Real-time data streaming applications(Actor Model based Big Data Solutions)
SF's programming model can be used along with other real-time data streaming/processing services such as Azure Stream Analytics or Azure Functions.
While Azure Stream Analytics predominantly uses SQL-like query language to gather, process and generate output. SF's support for stateless and stateful services can leverage .Net framework's full API capabilities such as LINQ, HTTPClient, File System, etc. You can also use any EXE based applications such as NodeJS, C, C++ applications and run it on top of SF to participate in the real-time data streaming pipeline.
A typical real time data processing workflow that uses SF will look something like below.
IoT Solutions (Device orchestration, Command and Control Patterns)
SF's Actor Programming model is a natural fit for IoT solutions. Any typical IoT solution involves large amount of devices/sensors. Each of these device/sensor can potentially represent an Actor. Stateful Actor specifically benefits from quick and reliable state updates, moving average data tracking to alleviate momentary drift of the reading from devices, easy recovery in cases of crashes.
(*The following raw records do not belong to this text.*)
Relaxed structures: F-43m TiNiSn(110) on F-43m GaAs(110)

1 cell of TiNiSn(110) on 1 of GaAs(110), with [1-10] along [1-10]; the film is strained by −4.1% and −4.1% in the plane and +3.1% along its normal. The learned potential PET-MAD placed the film on the substrate, for up to three pairs of terminations. DFT then relaxed up to 6 Å on each side of the interface, with the rest of the substrate held and the rest of the film rigid, and the same atoms of each slab alone.

The interface (12 As, 12 Ga, 11 Ni, 11 Sn and 11 Ti atoms), relaxed in r2SCAN+rVV10:
57
Lattice="3.9949 0 0 0 5.6497 0 0 0 60.48" pbc="T T F"
As 3.987 1.229 7.25
Ga 1.99 2.421 7.919
Ga 3.994 0.015 9.403
As 1.995 4.246 9.503
As 3.994 1.387 11.469
Ga 1.997 2.811 11.501
Ga 0 0 13.482
As 1.998 4.237 13.482
As 0 1.412 15.48
Ga 1.998 2.825 15.48
Ga 0 0 17.477
As 1.998 4.237 17.477
As 0 1.412 19.475
Ga 1.998 2.825 19.475
Ga 0 0 21.472
As 1.998 4.237 21.472
As 0 1.412 23.47
Ga 1.998 2.825 23.47
Ga 0.002 5.632 25.441
As 2 4.227 25.487
As 0.004 1.444 27.397
Ga 2.001 2.851 27.531
Ga 0.005 0.08 29.348
As 2.003 4.163 29.594
Sn 0.007 1.553 31.568
Ni 2.004 3.053 31.632
Ti 0.007 4.397 31.598
Ni 0.008 0.173 33.713
Ti 2.005 1.572 33.709
Sn 2.005 4.366 33.76
Sn 0.008 1.518 35.866
Ni 2.005 2.994 35.88
Ti 0.008 4.381 35.884
Ni 0.009 0.17 38.018
Ti 2.005 1.563 38.018
Sn 2.006 4.351 38.018
Sn 0.009 1.526 40.166
Ni 2.007 2.995 40.166
Ti 0.008 4.388 40.166
Ni 0.009 0.17 42.314
Ti 2.005 1.563 42.314
Sn 2.006 4.351 42.314
Sn 0.009 1.526 44.463
Ni 2.007 2.995 44.462
Ti 0.008 4.388 44.462
Ni 0.009 0.17 46.611
Ti 2.005 1.563 46.611
Sn 2.006 4.351 46.611
Ni 2.007 2.992 48.736
Ti 0.009 4.389 48.736
Sn 0.008 1.524 48.762
Ni 0.01 0.164 50.901
Ti 2.007 1.55 50.934
Sn 2.006 4.35 50.858
Ni 2.006 2.902 52.923
Ti 0.007 4.285 52.918
Sn 0.007 1.396 53.27

The strained slab of F-43m TiNiSn(110) alone (11 Ni, 11 Sn and 11 Ti atoms), relaxed in r2SCAN+rVV10:
33
Lattice="3.9949 0 0 0 5.6497 0 0 0 35.84" pbc="T T F"
Sn 0.012 1.348 6.897
Ni 2.009 2.919 7.329
Ti 0.012 4.26 7.333
Ni 0.011 0.172 9.301
Ti 2.009 1.592 9.28
Sn 2.009 4.385 9.389
Sn 0.011 1.524 11.46
Ni 2.009 3.003 11.495
Ti 0.011 4.387 11.492
Ni 0.012 0.182 13.623
Ti 2.008 1.576 13.623
Sn 2.009 4.363 13.623
Sn 0.011 1.538 15.772
Ni 2.01 3.007 15.772
Ti 0.011 4.401 15.771
Ni 0.012 0.182 17.92
Ti 2.008 1.576 17.919
Sn 2.009 4.363 17.92
Sn 0.011 1.538 20.068
Ni 2.01 3.007 20.068
Ti 0.011 4.401 20.068
Ni 0.012 0.182 22.216
Ti 2.008 1.576 22.216
Sn 2.009 4.363 22.216
Ni 2.01 3.004 24.342
Ti 0.012 4.401 24.341
Sn 0.011 1.537 24.367
Ni 0.012 0.177 26.507
Ti 2.01 1.563 26.54
Sn 2.008 4.362 26.463
Ni 2.009 2.915 28.528
Ti 0.01 4.298 28.524
Sn 0.01 1.409 28.875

A typical implementation of such an Actor may look something like below.
Overall, SF can fit into any IoT solution as depicted below.
Just like in the real-time data streaming solution, SF can be used for Transformation and analysis phase. It can connect and read sensor/device data from Event/IoT Hub and pushing processed data into some kind of permanent storage to be made available via a reporting solution.
Multi-tenant applications are characterized by sharing of resources. In this model, an application can be shared with multiple customers (or tenants). Multi-tenancy brings its own challenges such as data isolation, service boundaries, fault tolerance and many others.
SF provides an underlying platform on top of which such applications can be built. A typical implementation may look like something below.
A single instance of SF cluster can host multiple end-point, each of which serves a single tenant or customer. A client program written using SF SDK can connect with the desired tenant endpoint and interact with application functionality. Each tenant benefits from the health monitoring, automatic failover and billing capabilities provided by SF. This model facilitates easier on-boarding for new tenants without affecting already running tenants.
A big advantage of using this approach is that different tenants can be served by different service model. Common example of where such requirements become essential is that of customer wanting to try an application before buying it. During this trial period, reliability and availability requirements aren't very stringent. This means that you can place applications under trial in different "node types", another SF feature, which allows running applications on different cluster depending upon their reliability and durability needs. Such an arrangement might look something like below.
As can be seen, an application running in production can be placed on node type Gold, which has highest reliability and durability specifications. On the other hand, applications in trial period can go on node type Bronze, which has lower reliability and durability specifications as well as costs.
A multi-tenant model can be further enhanced by leveraging other Azure services such as Machine Learning and Power BI to fine tune resource allocation/reporting to tenants. While running applications in trial period on a different node type provides a good flexibility, you may want to leverage same model for application that are already running in production. A typical usage could be to understand application usage, trends, hotspots, etc. Based on such an analysis enhancements to billing, provision for increased cluster capacity, etc. can be made proactively before things become difficult to manage. Such an arrangement may look something like below.
This is another application category where SF really shines. The compute (and latency) requirements for complex multi-player games are elaborate. Stateful services and actors provide high degree of resiliency and fault tolerance which are especially demanding in case of multiplayer games. SF handles state retention during scale up and down operations which means performance will not be affected when there is a surge in number of players playing the game or even when not many players are playing. A very popular web based multiplayer game, Age of Ascent, heavily uses SF. Use this build session to understand how SF can be used to implement these kind of application to understand more.